Vatican’s word on abuse policy awaited

U.S. bishops expect to receive Holy See's response sometime this week

? The leader of America’s Roman Catholic bishops arrived Saturday in Rome to receive the Vatican’s response to the bishops’ new sex abuse policy.

Separately, an American cardinal said he thought the Vatican would accept the policy but with some exceptions because some of the proposals may conflict with universal church law.

Bishop Wilton Gregory, president of the U.S. Conference of Catholic Bishops, made no comment to reporters at Rome’s Leonardo da Vinci airport, where he arrived for a week of regularly scheduled meetings with Vatican officials.

During the week, though, he is expected to receive the Vatican’s response to the policy drawn up by American bishops in the wake of a wave of sex abuse claims and reports that bishops and other prelates covered up the wrongdoing.

The provisions, approved by the bishops in June, include requiring dioceses to remove all guilty priests from church work, and, in some instances, from the priesthood itself.

The plan also demands that bishops report abuse of minors to civil authorities. The Vatican traditionally allows bishops to have autonomy in handling their dioceses.
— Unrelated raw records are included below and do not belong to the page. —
Ca -14.403 12.045 12.046
O -12.005 12.005 12.006
Ca -9.61 12.01 12.01
O -7.201 12.003 12.004
Ca -4.801 11.99 11.99
Ca -16.759 14.402 12.046
Ca -12.045 14.403 12.045
Ca -7.213 14.402 11.99
Ca -14.403 16.76 12.045
O -12.006 16.8 12.006
Ca -9.61 16.795 12.01
Ca -12.009 19.196 12.01
O -9.601 9.601 12.055
Ca -11.989 7.214 14.404
O -9.612 7.289 14.402
O -11.914 9.591 14.403
Ca -9.602 9.601 14.403
O -7.289 9.613 14.402
O -14.403 11.868 14.403
O -9.591 11.914 14.403
Ca -16.76 12.045 14.403
Ca -12.045 12.045 14.403
Ca -7.214 11.99 14.403
O -16.937 14.402 14.403
O -11.868 14.403 14.403
Ca -16.759 16.759 14.403
Ca -12.045 16.76 14.404
O -14.402 16.937 14.403
Ca -12.01 9.61 16.795
O -9.602 9.602 16.751
Ca -14.402 12.045 16.76
O -12.005 12.005 16.801
Ca -9.609 12.01 16.796
Ca -16.76 14.402 16.761
Ca -12.046 14.403 16.76
Ca -19.195 16.795 16.796
O -16.8 16.8 16.8
Ca -14.402 16.76 16.76
Ca -16.795 19.196 16.796
O -14.403 14.402 16.938
Ca -12.01 12.01 19.196
Ca -16.795 16.795 19.196

One Hg vacancy (Ca56Hg7O64, charge -2), relaxed in r2SCAN:
127
Lattice="-9.6018 0 9.6018 0 9.6018 9.6018 -9.6018 9.6018 0" pbc="T T T"
Ca -2.336 2.336 0
Hg -4.801 4.801 0
Ca -7.266 7.266 0
Ca -2.336 0 2.336
Ca 0 2.336 2.336
Ca -9.602 7.266 2.336
Ca -7.266 9.602 2.335
Ca -4.791 2.395 2.395
O -2.403 2.403 2.402
Ca -7.207 4.811 2.395
Ca -2.395 4.791 2.395
O -7.199 7.199 2.402
Ca -4.811 7.207 2.395
O -4.8 4.801 2.471
O -9.602 9.602 2.566
Hg -4.801 0 4.801
Ca -7.207 2.395 4.811
Ca -2.395 2.395 4.791
O -4.8 2.471 4.8
Hg -9.602 4.801 4.801
O -7.13 4.802 4.801
Ca -4.801 4.801 4.801
O -2.471 4.801 4.8
Hg 0 4.801 4.801
O -4.801 7.13 4.801
Ca -11.997 7.207 4.791
Ca -7.207 7.207 4.791
Ca -2.395 7.207 4.811
O -9.601 7.252 4.809
O -11.952 9.602 4.81
Ca -9.602 9.602 4.801
O -7.251 9.601 4.809
Hg -4.801 9.602 4.801
O -9.602 11.952 4.81
Ca -7.207 11.997 4.791
O -4.801 4.801 7.13
O -9.603 9.603 7.149
O -7.199 2.403 7.199
Ca -4.811 2.395 7.207
Ca -11.997 4.791 7.207
Ca -7.207 4.791 7.207
Ca -2.395 4.811 7.207
Ca -14.413 7.207 7.207
O -12.002 7.201 7.201
Rh -4.962 9.221 3.392
Rh -2.264 9.202 3.383
Rh 0.415 9.213 3.374
Rh 3.092 9.231 3.383
Rh 5.773 6.098 5.545
Rh -3.613 8.436 5.545
Rh 4.429 8.448 5.545
Rh 0.42 1.464 5.561
Rh 3.108 1.462 5.565
Rh 5.78 1.454 5.568
Rh 8.467 1.458 5.566
Rh -0.935 3.775 5.576
Rh 1.752 3.789 5.576
Rh 4.433 3.781 5.566
Rh 7.121 3.764 5.566
Rh -2.281 6.091 5.56
Rh 0.398 6.108 5.576
Rh 3.077 6.117 5.561
Rh -0.935 8.434 5.566
Rh 1.735 8.447 5.565
Rh -3.632 5.29 7.724
Rh 4.408 5.348 7.723
Rh -2.281 7.628 7.723
Rh -4.97 7.66 7.672
Rh 3.059 7.688 7.725
Rh -6.286 10.004 7.723
Rh -3.584 10.002 7.724
Rh -2.263 2.999 7.773
Rh 0.424 3.017 7.768
Rh 3.09 3.026 7.774
Rh 5.767 3.006 7.77
Rh -0.937 5.311 7.768
Rh 1.73 5.344 7.768
Rh 0.39 7.647 7.772
Rh -0.932 9.976 7.769
Rh 1.755 9.999 7.769
Rh -3.674 6.834 9.849
Rh 4.414 6.955 9.853
Rh -4.901 9.198 9.85
Rh 5.696 4.56 10.025
Rh -2.24 9.14 10.026
Rh 3.133 9.286 10.026
Rh -0.852 2.208 10.056
Rh 1.833 2.217 10.068
Rh 4.456 2.205 10.064
Rh 7.09 2.227 10.064
Rh -2.336 4.493 10.069
Rh 0.405 4.558 10.087
Rh 3.07 4.645 10.055
Rh -1.002 6.822 10.054
Rh 1.718 6.964 10.07
Rh 0.418 9.242 10.062
Ti -2.138 2.238 12.1
Ti 0.749 2.913 12.123
Ti 3.686 3.509 12.099
Ti -4.072 4.277 12.126
Ti -1.187 5.078 12.123
Ti 1.656 5.671 12.122
Ti 4.563 6.291 12.061
Ti -3.175 7.285 12.06
Ti -0.326 7.916 12.1
Ti 2.409 8.566 12.128
Ti -5.543 9.394 12.061
Ti -2.492 10.125 12.128
Ti 0.409 10.758 12.181
N -4.966 7.656 12.611
Ti -3.731 2.653 14.435
Ti -0.846 3.37 14.383
Ti 2.06 4.061 14.382
Ti 4.92 4.722 14.433
Ti -2.868 5.494 14.42
Ti 0.008 6.234 14.382
Ti 2.859 6.919 14.419
Ti -1.992 8.378 14.433
Ti 0.828 9.089 14.436
Ti -7.079 9.873 14.432
Ti -4.147 10.557 14.419
Ti -1.25 11.232 14.435
Ti -4.969 7.661 14.486
Ti 0.798 2.871 16.744
Ti 3.713 3.559 16.744
Ti -4.136 4.373 16.715
Ti -1.25 5.055 16.745
Ti 1.666 5.738 16.744
Ti -6.24 6.405 16.71
Ti -3.25 7.183 16.709
Ti -0.385 7.918 16.744
Ti 2.521 8.578 16.714
Ti -5.419 9.386 16.711
Ti -2.543 10.022 16.714
Ti -7.488 11.496 16.744
Ti 0.404 10.761 16.77

A periodic cell (NRh96Ti52), relaxed in r2SCAN with the first 29 atoms held:
149
Lattice="10.749 0 0 -5.3745 9.3089 0 -5.3745 3.103 22.1486" pbc="T T T"
Ti -4.969 7.659 18.939
Ti -3.785 2.795 19.011
Ti -0.864 3.446 18.991
Ti 2.001 4.011 18.991
Ti 4.849 4.749 19.002
Ti -2.893 5.594 19.023
Ti 0.08 6.21 18.991
Ti 2.954 6.893 19.023
Ti -1.983 8.308 19.002
Ti 0.976 9.065 19.011
Ti -7.024 9.92 19.002
Ti -4.219 10.489 19.023
Ti -1.349 11.116 19.011
Rh 0.406 4.556 21.026
Rh -6.277 6.887 21.047
Rh -3.647 6.912 21.047
Rh -4.983 9.177 21.047
Rh -2.258 4.454 21.055
Rh -4.87 4.568 21.092
Rh 3.139 4.638 21.051
Rh -1.033 6.882 21.051
Rh 1.65 6.914 21.055
Rh -7.695 9.118 21.092
Rh -2.342 9.29 21.092
Rh -6.264 11.456 21.051
Rh -3.549 11.609 21.055
Rh 0.303 9.237 21.178
Rh -8.971 11.435 21.178
Rh -0.864 11.614 21.178
Rh 1.801 0.632 1.214
Rh 4.48 0.64 1.181
Rh 7.152 0.68 1.186
Rh 9.843 0.697 1.221
Rh 0.442 2.984 1.189
Rh 3.117 2.955 1.186
Rh 5.784 2.97 1.188
Rh 8.47 2.996 1.188
Rh -0.923 5.299 1.186
Rh 1.767 5.321 1.186
Rh 4.424 5.294 1.217
Rh 7.11 5.3 1.214
Rh -2.229 7.613 1.212
Rh 0.451 7.649 1.178
Rh 3.126 7.676 1.213
Rh 5.804 7.641 1.253
Rh -0.898 2.209 3.388
Rh 1.788 2.188 3.391
Rh 4.47 2.177 3.376
Rh 7.16 2.195 3.379
Rh -2.245 4.522 3.381
Rh 0.44 4.522 3.385
Rh 3.112 4.511 3.378
Rh 5.802 4.512 3.378
Rh -3.58 6.844 3.39
Rh -0.884 6.844 3.376
Rh 1.786 6.855 3.378
Rh 4.465 6.852 3.39
Rh -4.923 9.185 3.4
Rh -2.228 9.164 3.384
Rh 0.452 9.172 3.368
Rh 3.134 9.193 3.388
Rh 4.478 3.725 5.544
Rh 7.173 3.713 5.547
Rh 3.125 6.071 5.547
Rh 5.829 6.055 5.535
Rh 0.467 1.414 5.578
Rh 3.151 1.41 5.575
Rh 5.831 1.395 5.563
Rh 8.522 1.401 5.573
Rh -0.887 3.729 5.574
Rh 1.794 3.744 5.571
Rh -2.229 6.052 5.558
Rh 0.445 6.068 5.572
Rh -3.558 8.393 5.559
Rh -0.882 8.388 5.57
Rh 1.793 8.394 5.57
Rh 4.491 8.397 5.559
Rh 5.836 2.914 7.726
Rh -3.559 5.234 7.69
Rh 1.778 5.293 7.747
Rh 4.47 5.276 7.675
Rh -4.88 7.605 7.694
Rh 3.152 7.62 7.733
Rh -2.202 2.923 7.76
Rh 0.472 2.955 7.775
Rh 3.138 2.964 7.76
Rh -0.883 5.257 7.763
Rh -2.215 7.576 7.75
Rh 0.461 7.596 7.781
Rh -6.216 9.936 7.758
Rh -3.542 9.943 7.765
Rh -0.874 9.923 7.77
Rh 1.833 9.928 7.779
Rh 5.813 4.45 9.806
Rh 4.547 6.821 9.825
Rh -3.572 6.718 9.939
Rh -2.238 4.406 10.02
Rh 3.135 4.577 9.959
Rh -4.774 9.08 10.014
Rh -2.141 9.085 10.035
Rh -0.79 2.123 10.07
Rh 4.505 2.15 10.073
Rh 7.161 2.13 10.085
Rh 1.878 2.187 10.071
Rh 0.459 4.507 10.082
Rh -0.889 6.789 10.074
Rh 1.843 6.912 10.07
Rh 0.493 9.163 10.073
Rh 3.253 9.151 10.062
Ti -4.111 4.481 12.021
Ti -2.191 2.325 12.103
Ti 0.673 2.985 12.124
Ti 3.595 3.624 12.062
Ti -1.279 5.185 12.102
Ti 1.501 5.798 12.127
Ti 4.297 6.658 12.093
Ti -3.359 7.442 12.098
Ti -0.487 8.022 12.149
Ti -5.609 9.527 12.12
Ti -2.673 10.171 12.108
Ti 2.257 8.771 12.157
Ti 0.279 10.835 12.171
N 4.91 4.944 12.616
Ti -3.794 2.704 14.446
Ti -0.931 3.455 14.374
Ti 1.953 4.119 14.421
Ti -2.924 5.601 14.409
Ti -0.095 6.303 14.415
Ti 2.757 7.08 14.426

A senior church official said the Vatican has been leaning toward accepting the reforms on an experimental basis, then monitoring how the plan is working, despite concerns of a possible conflict with church law.

Cardinal Francis George of Chicago, who this weekend was also in Rome on church business, said he expected the Vatican to accept the policy albeit with some possible exceptions.

U.S. church lawyers have questioned whether the plan violates the due process rights of accused clergy and whether the diocesan lay review boards mandated in the plan had too much authority.

“There have to be some exceptions to the canon law if that proposal is to hold as it was passed,” Cardinal George said Saturday before participating in an ecumenical service at his titular church in Rome, the Basilica of St. Bartholomew.

“That’s, I think, a point of discussion, and I would expect that, in general, what was passed will be accepted, but there may be a few exceptions,” he told Associated Press Television News.

The bishops want authorization to give the policy the full weight of church law. A rejection of the policy would be embarrassing to U.S. bishops as they struggle to restore credibility in their leadership.